Some remain single until the death of the spouse.
This is the right choice. (Yes, there is still right and wrong in this world.) All of the choices will bring difficulty and suffering because divorce is painful; its ripple effects reach far and wide. Some will eventually be reconciled to living as-single but others will struggle for a long time with deep desires for romantic love and a new marriage. These desires are inherently good because they point to the desire of God for his Bride and hers for him. When these desires cannot be realized in a healthy and holy way, God can help you turn them from torture to REDEMPTION. More about staying faithful to your vows HERE. Life is hard; holiness is not possible without God’s loving mercy and help. Making the RIGHT “painful” choice is meant to also bring peace, freedom from guilt, joy, and holiness. And, after the grief process, even happiness.

What Some Have Said
" I never thought I could do the right thing. It didn't seem natural and was soo-o-o hard. But God was with me and my desire for him increased daily. I think when our desire for him grows, our desires for other good things (and not so good) shrink down and are less difficult."
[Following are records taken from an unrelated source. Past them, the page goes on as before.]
r²SCAN run on CdSe (cadmium selenide) (P42/mnm, tetragonal), (110) surface plane, 7.9 Å thick film finished: electron affinity = 4.30 eV [lab value: CdSe (wurtzite, P63mc): electron affinity = 4.95 eV (300 K)]
PET-OMat-S (machine-learned potential) run on Ta11NbCr4 (Pm-3m) finished: volume = 16.6 Å³/atom
rVV10 run on La2PbI2 (P-3m1, trigonal), neutral Pb_La, 35 atoms per supercell, pure elements as reference finished: formation energy = 2.04 eV
r²SCAN run on (110)-oriented LaTa2Ru3 surface (P4/mmm, tetragonal), 4.4 Å thick film finished: surface energy = 1.87 J/m2
SevenNet-l3i5 (machine-learned potential) run on BaCaAg2Zn2 (P-3m1) finished: volume = 26.2 Å³/atom
AM05 run on hexagonal tungsten trioxide (P63/mcm, hexagonal), Cl_O (next to 1 W), on 1 of 18 sublattice sites finished: calculated widest gap near the Fermi level = 0.932 eV, calculated gap between filled and empty levels = 0.000 eV [lab value: undoped WO3 (phase not stated): band gap = 2.7 eV (indirect, approximate)]
r²SCAN run on (010)-oriented Sr2CuGe2 surface (C2/m, monoclinic), 8.7 Å thick film finished: mean distance to the nearest neighbour = 2.684 Å, distance between the film's outermost nuclei = 7.005 Å, shortest distance between two atoms = 2.368 Å
PBEsol run on Sc4O (Cmce) finished: elastic Debye temperature = 413.8 K
SevenNet-l3i5 (machine-learned potential) run on IrNi3B2 (C2/m), (001) surface, 12.0 Å film finished: surface energy = 2.15 J/m2
PBEsol run on Y2FeIn8 (Cmmm, orthorhombic), Hg_In (site 2 of 3), on 1 of 24 sublattice sites (remark: doubtful) finished: lattice constant a = 6.395 Å, lattice constant b = 6.406 Å, lattice constant c = 12.03 Å, mean distance from the doped site to its 12 nearest neighbours = 3.200 Å, change in volume per atom = 0.373 %
PBEsol run on C11b Cr2Al, Cu_Cr, on 1 of 18 sublattice sites finished: density of states within about 0.4 eV of the Fermi level = 0.727 states/eV per atom
r²SCAN0 run on orthorhombic calcium zirconate (Pnma, orthorhombic) finished: calculated widest gap near the Fermi level = 6.853 eV, calculated gap between filled and empty levels = 6.853 eV
HSEsol run on (11-20)-oriented wurtzite magnesium sulfide surface (P63mc, hexagonal), 18.1 Å thick film finished: calculated band gap = 4.41 eV
r²SCAN+rVV10 run on CuHg2GaSe4 (I-4, tetragonal), Ni_Ga, on 1 of 5 sublattice sites (remark: doubtful: the moment doesn't fit the electron count, so bands are partly filled on this k-mesh) finished: net spin moment of the cell = 2.699 μB, largest spin moment on one atom = 1.278 μB
HSEsol run on (100)-oriented InMnF3 surface (Ama2, orthorhombic), 6.1 Å thick film (remark: not the ground state) finished: magnetic moment = 1.00 μB/atom
rev-vdW-DF2 run on Hf2Pt4Se8Te3S (P1, triclinic) finished: mean distance from S to its 3 nearest neighbours = 2.413 Å
PBEsol run on NiAgAl3 (I4mm, tetragonal), Zn_Al (next to 4 Ag and 8 Al), on 1 of 15 sublattice sites finished: density of states within about 0.4 eV of the Fermi level = 0.398 states/eV per atom
GAM run on Rh2PtIn (P4/mmm, tetragonal), Zn_In, on 1 of 8 sublattice sites (remark: doubtful: it includes the strain energy of another functional's geometry) finished: substitution energy = 0.48 eV
AM05 run on PtAgCu3 (I4mm, tetragonal), neutral Ag_Pt, supercell size: 25 atoms (remark: doubtful) finished: density of states within about 0.4 eV of the Fermi level = 0.367 states/eV per atom
r²SCAN run on scheelite-type barium tungstate (I41/a, tetragonal), Ru_W, x_Ru = 25% finished: net spin moment of the cell = 2 μB, largest spin moment on one atom = 0.926 μB
LDA run on Au5Ag4Zn4 (P-1, triclinic), neutral Ag_Au (next to 3 Ag, 4 Au and 5 Zn), 26 atoms per supercell, pure elements as reference (remark: doubtful: it includes the strain energy of another functional's geometry) finished: formation energy = 0.25 eV
BEEF-vdW run on LaPd4Sn6 (I-42m) (remark: doubtful: it includes the strain energy of another functional's geometry) finished: formation energy = -0.45 eV/atom
HSE03 run on Fe2Au4Pd3 (C2/m, monoclinic) finished: magnetic moment = 0.83 μB/atom
r²SCAN run on Pb8Se3Te5 (P-4m2, tetragonal), neutral V_Te (site 4 of 4), 32 atoms per supercell, pure elements as reference finished: formation energy = 2.27 eV
r²SCAN run on (111)-oriented YbPb3 surface (Pm-3m, cubic), 8.3 Å thick film finished: mean distance to the nearest neighbour = 3.353 Å
LDA run on (100)-oriented Sc3AsTe surface (P21/m, monoclinic), 12.8 Å thick film finished: calculated band gap = 0.00 eV
AM05 run on TaCu2Al (P4mm, tetragonal), Ga_Al, on 1 of 8 sublattice sites finished: density of states within about 0.4 eV of the Fermi level = 0.380 states/eV per atom
r²SCAN+SOC run on TaCo2P2 (P-3m1, trigonal), Te_P, on 1 of 12 sublattice sites finished: density of states within about 0.4 eV of the Fermi level = 0.580 states/eV per atom
HSE06 run on Ti8CO4 (P-4m2, tetragonal), neutral V_Ti (next to 3 O), 26 atoms per supercell, pure elements as reference (remark: doubtful: it includes the strain energy of another functional's geometry) finished: formation energy = 1.56 eV
LDA run on Sc4Ga3Ge (Pmm2, orthorhombic), neutral Ge_Sc (next to 6 Ga and 1 Ge), 32 atoms per supercell, pure elements as reference (remark: doubtful: it includes the strain energy of another functional's geometry) finished: formation energy = 2.34 eV
PET-OMat-S (machine-learned potential) run on BaYIn2 (P4/mmm), (110) surface, 13.8 Å film finished: surface energy = 0.49 J/m2
PET-OMAD-S (machine-learned potential) run on MgYRh (P-62m, hexagonal) finished: bulk modulus = 83 GPa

Calculated properties

When Pd5ZnSe (No. 123) is calculated with DFT-PBEsol, the ρ_ab (phonon-limited, 300 K) is 31.22 micro-ohm cm, the phonon-limited resistivity along the c axis at 300 K is 18.78 micro-ohm cm, the electron-phonon coupling strength λ is 0.192 and the average distance an electron travels between collisions at 300 K is 14.50 nm.
When Ti2PdFeZn2In2 (No. 115) is calculated with DFT-r2SCAN (remark: doubtful), the atomic volume is 16.0 Å^3/atom.
We ran DFT-PBEsol on Li2InAlSeS3 (No. 1) and found that its mean electronic dielectric constant ε_∞ is 5.008 and its polarization-averaged long-wavelength refractive index is 2.238.
We ran DFT-r2SCAN on ZnSiAsP (No. 24) and found that its highest phonon frequency at q = 0 for the cell used in the calculation is 463.6 cm^-1 and its energy relative to the composition-weighted average of ZnSiP2 and ZnSiAs2 in their I-42d forms is 7.988 meV/atom.
We ran DFT (LDA) on Mg3Zn4S7 (No. 160) (remark: doubtful: it includes the strain energy of another functional's geometry) and found that its E_form is -1.13 eV atom⁻¹.
When In4AlSbP4 (No. 44) is calculated with DFT-HSE06, the calculated bandgap energy is 1.23 eV.
We ran MEAM (force field) on FeCo3Mn4 (No. 229) and found that its G_Hill is 45.79 GPa, its Young's modulus E in the Hill approximation is 126.3 GPa, its second-order elastic constant C11 is 192.0 GPa, its second-order elastic constant C12 is 166.0 GPa, its second-order elastic constant C44 is 98.73 GPa and its polycrystalline Poisson's ratio ν (Hill average) is 0.380.
We ran DFT-HSE06 on MgCd3SeTe2S (Pm) and found that its density is 4.940 g/cm^3, its average distance from each atom to its closest neighbor is 2.622 angstrom, its a is 7.644 angstrom, its lattice parameter b is 4.429 angstrom, its unit-cell parameter c is 7.653 angstrom and its interaxial angle β in the conventional cell is 109.3 degrees.
When La3FeSb (P4mm) is calculated with optB88-vdW, the E_form is -0.47 eV atom⁻¹.
When In3AlAs3Sb (Pmm2) is calculated with DFT-HSE06, the calculated E_g^dir is 0.694 eV, the directionally averaged hole effective mass (harmonic mean) is 0.110 m_0, the G_Hill is 30.84 GPa, the Young's modulus E in the Hill approximation is 78.52 GPa, the polycrystalline Poisson's ratio ν (Hill average) is 0.273 and the Vickers hardness (empirical model) is 4.656 GPa.
When platinum monosulfide (No. 131) (-1% [100] uniaxial strain) is calculated with rVV10, the energy difference ΔE with respect to the unstrained lattice is 0.910 meV/atom and the uniaxial stress (tension positive) is -1.447 GPa.
We ran PET-OMAD-S (machine-learned potential) on Mg6IrRh2 (No. 164) and found that its atomic volume is 16.5 Å^3/atom.
When Al3AsSb2 (No. 186) is calculated with PET-OMat-S (machine-learned potential), the lowest optical phonon frequency at Γ (imaginary shown as negative) is 34.37 cm^-1, the mean phonon thermal conductivity κ_ph at a temperature of 300 K is 23.95 W/(m·K), the κ_L (⊥ c, 300 K) is 26.22 W/(m·K), the κ_L along the c axis at 300 K is 19.40 W/(m·K) and the direction-averaged lattice contribution to the thermal conductivity at 300 K with every element isotopically pure is 24.30 W/(m·K).
When Ba2Ag2SeTeF2 (No. 99) is calculated with DFT-PBEsol, the atomic volume is 22.7 Å^3/atom.
We ran DFT-PBEsol on SrCaSn (Pnma) and found that its atomic volume is 33.8 Å^3/atom. In experiments on it, the volume is 35.12 Å³/atom (diffraction).
We ran DFT-PBEsol on Ga2InAsSb2 (Imm2) and found that its elastic Debye temperature θ_D is 246.6 K.
When SiCN2 (No. 31) is calculated with r2SCAN+D3(BJ), the E_form is -0.11 eV atom⁻¹.
We ran DFT-r2SCAN on nickel monosilicide (No. 59) (applied [010]–[100] shear of +4.5%) and found that its lowest optical phonon frequency at Γ (imaginary shown as negative) is 174.8 cm^-1.
When potassium chloride is calculated with DFT-PBEsol, the second-order elastic constant C44 is 6.46 GPa, the polycrystalline Poisson's ratio ν (Hill average) is 0.271, the aggregate compressional wave velocity V_P is 3.958 km/s, the polycrystalline transverse sound velocity is 2.219 km/s and the elastic Debye temperature θ_D is 235.6 K. As measured, KCl (Fm-3m) has a C44 of 6.2 GPa (rock-salt, single crystal, 293 K), a Poisson's ratio of 0.29 (rocksalt), a longitudinal speed of sound of 3.929 km/s (rock salt, single crystal, 298 K, Hill average of single-crystal elastic constants, ultrasonic pulse), a transverse speed of sound of 2.18 km/s (sylvite, isotropic polycrystal average) and a Debye temperature of 230 K (low-temperature value).
We ran DFT-PBEsol on NaRb2TlF6 (No. 148) (under biaxial strain of -1.5% in the (0001) plane) and found that its energy difference ΔE with respect to the unstrained lattice is 1.525 meV/atom and its mean in-plane stress σ_∥ (positive = tensile) is -0.953 GPa.
We ran DFT-HSE06 on BaIrGa2 (No. 166) and found that its calculated bandgap energy is 0.00 eV.
We ran DFT-PBEsol on HgSc2Se4 (P-42m) (remark: without LO-TO splitting) and found that its highest optical phonon frequency at Γ is 285 cm^-1.
When La3P2S (No. 164) is calculated with DFT-PBEsol, the near-Fermi-level density of states (DOS, window half-width ≈ 0.2 eV) is 0.307 states/eV per atom, the G_Hill is 46.20 GPa, the Young's modulus E in the Hill approximation is 116.6 GPa, the second-order elastic constant C11 is 141.4 GPa, the second-order elastic constant C12 is 44.29 GPa and the second-order elastic constant C13 is 60.80 GPa.
When Ti4Ag3Hg (No. 139) is calculated with DFT-HSE06, the E_form is 0.15 eV atom⁻¹.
First-principles data

Formula  Space group  Case  Functional  Result
CsScP2Se3S4  C2, #5  -  r2SCAN+rVV10  Sc quadrupolar coupling constant C_Q (absolute value) 4.18 MHz; highest pure quadrupole resonance frequency of scandium 0.844 MHz; main component V_zz of the EFG tensor at P 2.54 ×10²¹ V/m²; quadrupole asymmetry parameter for phosphorus 0.27
C24H20BRb  I-42m, #121  -  r2SCAN+rVV10  m*_DOS (electrons) 3.7 m_0; effective density of states at the conduction band edge at 300 K 1.8e+20 cm⁻³; ΔE to next CB 0.09 eV; effective hole mass 15 m_0; density of states effective mass of holes 20 m_0; valence band effective density of states N_v at 300 K 2.3e+21 cm⁻³
NdRe4Si2  Pnnm, #58  -  r2SCAN  volume per atom 17 Å^3/atom
Dy2B4C  Immm  -  r2SCAN  small-sphere absorption in water over the 400–700 nm range 21 μm²/μm³; small-sphere absorption in water over the 700–1350 nm range 7.4 μm²/μm³
CaYPd6  P4/mmm, #123  -  r2SCAN  bulk modulus B_0 120 GPa
GdNi3  R-3m  155Gd Mössbauer spectrum  r2SCAN  mean isomer shift δ with respect to a source in SmPd3 0.09 mm/s
La2YRh4Ge3  P-4m2, #115  -  r2SCAN  shortest Rh–Ge bond length 2.48 Å; shortest Y–Rh bond length 2.75 Å; shortest La–Rh bond length 3.22 Å
MgGa4Al4  I4/mmm, #139  -  r2SCAN  Im ε_inter at ħω = 3 eV 6.5; Im ε_inter at ħω = 5 eV 1.1
Cs2CaP4O12  I-4, #82  -  r2SCAN  m*_DOS (electrons) 0.54 m_0; effective density of states at the conduction band edge at 300 K 9.9e+18 cm⁻³; ΔE to next CB 1.11 eV; effective hole mass 25 m_0; density of states effective mass of holes 23 m_0; valence band effective density of states N_v at 300 K 2.8e+21 cm⁻³
C12H14CoF2N2O8  C2/m, #12  -  r2SCAN+rVV10  formation energy per atom -0.6 eV atom⁻¹
Mg3Au13  P4mm  -  r2SCAN  Drude plasma energy ħΩ_p 5.96 eV; square root of the mean-square Fermi velocity 9.85 ×10⁵ m/s; interconnect figure of merit ρλ 14.2 ×10⁻¹⁶ Ω m²; minimum plasma frequency 5.21 eV; plasma frequency along the direction where it is highest 6.31 eV; ρλ along the most favorable axis 13.0 ×10⁻¹⁶ Ω m²
RhSF  P21/c, #14  -  r2SCAN  mean Bader charge on rhodium atoms 0.86 e; mean Bader charge on sulfur atoms -0.16 e; mean Bader charge on fluorine atoms -0.70 e
Mg2Mn3O7  P-1  -  r2SCAN+U  average atomic basin volume of magnesium from Bader analysis 5.0 Å3; average atomic basin volume of manganese from Bader analysis 7.4 Å3; average atomic basin volume of oxygen from Bader analysis 13.6 Å3
Ba2YAlS5  Cmc21  -  r2SCAN+rVV10  mean Bader charge on barium atoms 1.49 e; mean Bader charge on yttrium atoms 2.01 e; mean Bader charge on aluminum atoms 2.32 e; mean Bader charge on sulfur atoms -1.46 e
K2SeBr6  P4/mnc, #128  -  r2SCAN+rVV10  basal-plane hole effective mass 1.0 m_0; hole effective mass along the c axis 23 m_0
La6PtTe5  C2/m, #12  -  r2SCAN+rVV10  La 5d partial density of states at the Fermi level per eV per La atom 0.67; La 4f partial density of states at the Fermi level per eV per La atom 0.077; Pt 5d partial density of states at the Fermi level per eV per Pt atom 0.066; Te 5s partial density of states at the Fermi level per eV per Te atom 0.005; Te 5p partial density of states at the Fermi level per eV per Te atom 0.061
Y2HfCo  Pnma  -  r2SCAN  hyperbolic window width 0.00 eV; mean imaginary part of the interband dielectric function from 800 to 2500 nm 35
Ca2AlSi2  Immm, #71  -  r2SCAN  small-sphere absorption in water over the 400–700 nm range 13 μm²/μm³; small-sphere absorption in water over the 700–1350 nm range 6.0 μm²/μm³
Ra4GdIr3O12  R-3m, #166  -  r2SCAN  Gd spin moment magnitude (with SOC) 6.79 Bohr magnetons
Na4LiBr5  C2/m, #12  -  r2SCAN+rVV10  electron effective mass at 19° from the c axis 0.33 m_0; electron effective mass perpendicular to that direction 0.34 m_0
Ag2MoCl6  P-1, #2  -  r2SCAN+U+rVV10  T_CW 9.5 K
Hf2TiRh3  P-3m1, #164  -  r2SCAN  real permittivity ε′ at 633 nm -1.3; imaginary permittivity ε″ at 633 nm 7.4
La2CoMnO6  P21/c  -  r2SCAN+U  shortest Mn–O bond length 1.91 Å; shortest Co–O bond length 2.05 Å; shortest La–O bond length 2.42 Å
FeNiPt2  Cmmm, #65  -  r2SCAN  total magnetic moment per atom 1.3 μB per atom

K2Ru(NO)(NO2)2Cl3 (P21/m)
functional: r2SCAN+SOC
magnitude of the valence-band spin splitting: 0.00 meV
k-linear spin-splitting coefficient of the valence band: 0.00 eV Å
conduction-band spin splitting: 0.00 meV
conduction-band spin-splitting coefficient α: 0.00 eV Å

C16H18Cu4I4N6 (P-1)
functional: r2SCAN+SOC
magnitude of the valence-band spin splitting: 0.00 meV
k-linear spin-splitting coefficient of the valence band: 0.00 eV Å
conduction-band spin splitting: 0.00 meV
conduction-band spin-splitting coefficient α: 0.00 eV Å

Bi4HgSeS6 (C2/m)
functional: r2SCAN+SOC
magnitude of the valence-band spin splitting: 0.00 meV
k-linear spin-splitting coefficient of the valence band: 0.00 eV Å
conduction-band spin splitting: 0.00 meV
conduction-band spin-splitting coefficient α: 0.00 eV Å

Li4ICl3 (Pmn21)
functional: r2SCAN+SOC
magnitude of the valence-band spin splitting: 0.00 meV
conduction-band spin splitting: 0.00 meV

NH4Sn(SO4)F (P2_1/c)
functional: r2SCAN+SOC
magnitude of the valence-band spin splitting: 0.00 meV
k-linear spin-splitting coefficient of the valence band: 0.00 eV Å
conduction-band spin splitting: 0.00 meV
conduction-band spin-splitting coefficient α: 0.00 eV Å

LaGa3(BO3)4 (R32)
functional: r2SCAN+SOC
magnitude of the valence-band spin splitting: 0.00 meV
conduction-band spin splitting: 20 meV

Cs2Au2Hg (C2/c)
functional: r2SCAN+SOC
magnitude of the valence-band spin splitting: 0.00 meV
k-linear spin-splitting coefficient of the valence band: 0.00 eV Å
conduction-band spin splitting: 0.00 meV
conduction-band spin-splitting coefficient α: 0.00 eV Å

Re3HS4 (C2/m)
functional: r2SCAN+SOC
magnitude of the valence-band spin splitting: 0.00 meV
k-linear spin-splitting coefficient of the valence band: 0.00 eV Å
conduction-band spin splitting: 0.00 meV
conduction-band spin-splitting coefficient α: 0.00 eV Å

Ba2(OH)2IBr (P3m1)
functional: r2SCAN+SOC
magnitude of the valence-band spin splitting: 0.00 meV
conduction-band spin splitting: 0.00 meV

Cs2CuScI6 (Fm-3m)
functional: r2SCAN+SOC
magnitude of the valence-band spin splitting: 0.00 meV
k-linear spin-splitting coefficient of the valence band: 0.00 eV Å
conduction-band spin splitting: 0.00 meV
conduction-band spin-splitting coefficient α: 0.00 eV Å

CaPbTi2O6 (Amm2)
functional: r2SCAN+SOC
magnitude of the valence-band spin splitting: 13 meV
conduction-band spin splitting: 0.00 meV

SrTa2O6 (C2/m)
functional: r2SCAN+SOC
magnitude of the valence-band spin splitting: 0.00 meV
k-linear spin-splitting coefficient of the valence band: 0.00 eV Å
conduction-band spin splitting: 0.00 meV
conduction-band spin-splitting coefficient α: 0.00 eV Å

klebelsbergite (Sb4O4(SO4)(OH)2)
functional: r2SCAN+SOC
magnitude of the valence-band spin splitting: 0.00 meV
conduction-band spin splitting: 7 meV
conduction-band spin-splitting coefficient α: 0.15 eV Å

Ba5TiN4F2 (Amm2)
functional: r2SCAN+SOC
magnitude of the valence-band spin splitting: 9 meV
k-linear spin-splitting coefficient of the valence band: 0.07 eV Å
conduction-band spin splitting: 0.00 meV

C12H12BiI3N2 (P-1)
functional: r2SCAN+SOC
magnitude of the valence-band spin splitting: 0.00 meV
k-linear spin-splitting coefficient of the valence band: 0.00 eV Å
conduction-band spin splitting: 0.00 meV
conduction-band spin-splitting coefficient α: 0.00 eV Å

C8H8Cl2CuNO2 (P-1)
functional: r2SCAN+SOC
magnitude of the valence-band spin splitting: 0.00 meV
k-linear spin-splitting coefficient of the valence band: 0.00 eV Å
conduction-band spin splitting: 0.00 meV
conduction-band spin-splitting coefficient α: 0.00 eV Å

ZnIr2Se4 (Fd-3m)
functional: r2SCAN+SOC
magnitude of the valence-band spin splitting: 0.00 meV
k-linear spin-splitting coefficient of the valence band: 0.00 eV Å
conduction-band spin splitting: 0.00 meV
conduction-band spin-splitting coefficient α: 0.00 eV Å

CsKNa2Se2 (P4mm)
functional: r2SCAN+SOC
magnitude of the valence-band spin splitting: 0.00 meV
conduction-band spin splitting: 0.00 meV

RbHg(HF2)F4 (P-1)
functional: r2SCAN+SOC
magnitude of the valence-band spin splitting: 0.00 meV
k-linear spin-splitting coefficient of the valence band: 0.00 eV Å
conduction-band spin splitting: 0.00 meV
conduction-band spin-splitting coefficient α: 0.00 eV Å

Ba2AgInO4 (P4/mmm)
functional: r2SCAN+SOC
magnitude of the valence-band spin splitting: 0.00 meV
k-linear spin-splitting coefficient of the valence band: 0.00 eV Å
conduction-band spin splitting: 0.00 meV
conduction-band spin-splitting coefficient α: 0.00 eV Å

C11H7ClO3 (P-1)
functional: r2SCAN+SOC
magnitude of the valence-band spin splitting: 0.00 meV
k-linear spin-splitting coefficient of the valence band: 0.00 eV Å
conduction-band spin splitting: 0.00 meV
conduction-band spin-splitting coefficient α: 0.00 eV Å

"I made a mistake thinking I was different. But deep down I knew we needed to live as brother and sister. When we both surrendered our hearts to him, he flooded us with graces. It was amazing."

"After not getting my annulment I left the Church. I was so angry. I was bitter. But I begged God to heal me. It admit because of my fears and need to be in control, it took time, but I came home. I'll never leave again."

What Now?
If you find yourself in this situation, consider these:

  • Don’t leave the Church! 
  • Don’t rush into dating or remarriage.
  • If you fall into sin, get back up, confess, and open wider to receive God's tender mercies and graces. Keep going.
  • Find a wise and holy Catholic advisor.
  • Get into counseling with someone who will tell you the Truth.
  • Focus on the good in your life and enjoy what you have.
  • If you have children, spend your energies on guiding them to holiness.
  • Forgive those who have hurt, abandoned, or ignored you.
  • Seek forgiveness from your spouse or anyone you have failed (even if they failed you).
  • Get rid of all bitterness. It blocks God’s love and graces.
  • Deepen your sacramental life.
  • Learn more about Church teaching from reliable sources.
  • Foster healthy same-sex friendships.
  • Have healthy fun! Stay rested.
  • Draw close to God in your daily thoughts.
  • Spend quiet time with him. Talk and listen. Listen and talk. Just rest in his presence.
  • Keep your eyes on eternity as well as the here-and-now.
  • Volunteer—when ready—to help other divorced people in your parish.

None of us will ever achieve perfect happiness here. We were made for much, much more, and that is the good news of our faith. Let the pain or injustice of your divorce bring you closer to God and deeper into your Catholic faith. You will not regret it.